After almost a year of Sam-less news, documents revealed today that settle a lawsuit between The Daily Tar Heel and the UNC System Board of Governors show that the two-part, $2.6 million settlements between board members and the Sons of Confederate Veterans (SCV) were made with no actual involvement from the five governors tasked with creating a retirement package for Silent Sam.

The settlement revealed that four people—SCV attorney Boyd Sturges, UNC System attorneys Ripley Rand and Tom Shanahan, and Clayton Somers, UNC-Chapel Hill’s vice chancellor of public affairs—were the ones behind the settlements. Jim Holmes, one of the members of the governors’ committee to find a solution for Sam, initially asked Somers to participate. 

Somers knew Sturges personally before they began talks, presumably from attending Wake Forest University School of Law at the same time. Somers also has ties to Republican lawmakers: he was N.C. House Speaker Tim Moore’s top aide from 2015 to 2017.

If you’ve forgotten all about the monument to white supremacy that protestors toppled in 2018, here’s a sorta-quick run-down: a few months after Silent Sam ate dirt, UNC-Chapel Hill tried to allot millions of dollars to put the Confederate monument in a museum; the Board of Governors voted down the idea, and appointed five members to help UNC come up with something better. In November 2019, news broke of a settlement between the UNC System and the neo-Confederate SCV, which—rightfully—made a lot of people mad.

In the aftermath, the five governors ostensibly involved in brokering the deal penned an op-ed in the News & Observer, where a second settlement came to light that was $1 short of requiring approval from the state attorney general, Democrat Josh Stein, which—again, rightfully—made a lot of people mad. The Daily Tar Heel‘s parent company sued the board over the shady deals. In early 2020, the largest settlement was vacated; the other wasn’t, and the SCV ended up keeping around $82,000 because of its legal expenses.

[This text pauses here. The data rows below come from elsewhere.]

First-principles data

rhombohedral Ta2Mo2O11 (space group No. 166)
functional: r2SCAN+D4
formation energy: -2.58 eV per atom

trigonal LiSb4Te7 (space group No. 164), wavelength: 750, thickness: 10
functional: r2SCAN+rVV10, for the best-conducting or the mean polarisation
remark: above a zero of ε1 at 0.18 eV that is too damped to count
energy of the lowest plasmon for the best-conducting or the mean polarisation: 16.35 eV

monoclinic NiTeO4 (space group No. 13), temperature: 300
functional: DFT-r2SCAN
share of the heat-carrying phonons' scattering that is by four-phonon collisions at 300 K by the Boltzmann equation in r2SCAN: 2.9 %
free path beyond which half of the heat is carried at 300 K by the Boltzmann equation in r2SCAN: 60.4 nm

Ba2InO3Cl (space group P4/nmm)
functional: DFT-HSE06
calculated band gap: 3.40 eV

rhombohedral Bi2GeTe4 (space group No. 166)
functional: vdW-DF3-opt2
net magnetic moment: 0.00 μB per atom

tetragonal SrTi2Nb2O6 (110) surface (space group No. 123)
functional: DFT-r2SCAN
work function: 3.24 eV

monoclinic Y2AgAl3 (space group No. 8)
functional: G0W0 from r2SCAN
lifetime of electrons at 2 eV by G0W0: 6.0 fs
inelastic mean free path of electrons at 2 eV by G0W0: 2.1 nm
inelastic mean free path of electrons at 5 eV by G0W0: 0.6 nm
lifetime of holes at 2 eV by G0W0: 4.1 fs
inelastic mean free path of holes at 2 eV by G0W0: 2.1 nm

Na2GeS3 (space group P21/c)
functional: Boltzmann equation in r2SCAN+rVV10
share of the lattice thermal conductivity that is tunnelling between modes at 300 K by the Boltzmann equation in r2SCAN: 21.25 %
ratio of the best direction's lattice thermal conductivity to the worst's at 300 K by the Boltzmann equation in r2SCAN: 1.74
lattice thermal conductivity in its worst direction at 300 K by the Boltzmann equation in r2SCAN: 0.84 W/(m K)
mean width of the phonons, as a share of their frequency, at 300 K by the Boltzmann equation in r2SCAN: 5.32 %
mean lattice thermal conductivity at 300 K by the Boltzmann equation in r2SCAN: 1.15 W/(m K)

monoclinic SrBiSe2F (space group No. 11)
functional: r2SCAN+rVV10
volume: 25.0 Å³ per atom

tetragonal MgHg4Te5 (space group No. 82)
functional: DFT-r2SCAN
density: 6.92 g/cm³
energy above competing phases: 10 meV/atom
cohesive energy: 1.85 eV/atom

HfZr2C2 (space group C2/m), (131) surface
functional: DFT-r2SCAN
surface energy: 1.93 J/m²

monoclinic CaZr4O9 (space group No. 12)
functional: DFT-HSE06
calculated band gap: 3.46 eV

orthorhombic Y2Se2S (space group No. 71), temperature: 300, mass of: S, mass: 127.6
functional: Boltzmann equation in r2SCAN, with S's mass set to 127.6
share of the lattice thermal conductivity that is tunnelling between modes at 300 K by the Boltzmann equation in r2SCAN, with one element's mass changed: 1.60 %
share of the heat-carrying phonons' scattering that is by four-phonon collisions at 300 K by the Boltzmann equation in r2SCAN, with one element's mass changed: 9.5 %
free path beyond which half of the heat is carried at 300 K by the Boltzmann equation in r2SCAN, with one element's mass changed: 29.0 nm
lattice thermal conductivity along a at 300 K by the Boltzmann equation in r2SCAN, with one element's mass changed: 9.15 W/(m K)
lattice thermal conductivity along b at 300 K by the Boltzmann equation in r2SCAN, with one element's mass changed: 7.60 W/(m K)
lattice thermal conductivity along c at 300 K by the Boltzmann equation in r2SCAN, with one element's mass changed: 3.92 W/(m K)

monoclinic SrAlTaO5 (space group No. 15)
functional: r2SCAN+rVV10
bulk modulus: 130 GPa

AgCuCdSiTe4 (space group I-4)
functional: DFT-r2SCAN
density: 5.76 g/cm³
energy above competing phases: 10 meV/atom
cohesive energy: 2.92 eV/atom

BeAl2SiN4 (space group I-42m)
functional: DFT-HSE06
lattice thermal conductivity along a at 300 K by the Boltzmann equation in HSE06: 107.64 W/(m K)
lattice thermal conductivity along b at 300 K by the Boltzmann equation in HSE06: 107.64 W/(m K)
lattice thermal conductivity along c at 300 K by the Boltzmann equation in HSE06: 126.63 W/(m K)
free path beyond which half of the heat is carried at 300 K by the Boltzmann equation in HSE06: 135.8 nm
mean lattice thermal conductivity with one isotope of each element at 300 K by the Boltzmann equation in HSE06: 115.16 W/(m K)
share of the heat-carrying phonons' scattering that is by four-phonon collisions at 300 K by the Boltzmann equation in HSE06: 2.4 %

The February 1 documents reveal that the Board of Governors actually didn’t violate any open meetings laws, because no member of the Board of Governors was involved in crafting the deal. Testimony reported by The Daily Tar Heel revealed that the five governors who “penned” the op-ed didn’t actually write it—UNC System Vice President for Communications Earl Whipple did, and then sent it to the others to sign. The DTH’s lawyers argue that this misled the public, and made the deal look more vetted than it actually was.

So, the UNC System didn’t technically break the law, since no public officials appear to have been involved in the settlements.

Given the abject awfulness of the settlement terms, it really begs the question of why not.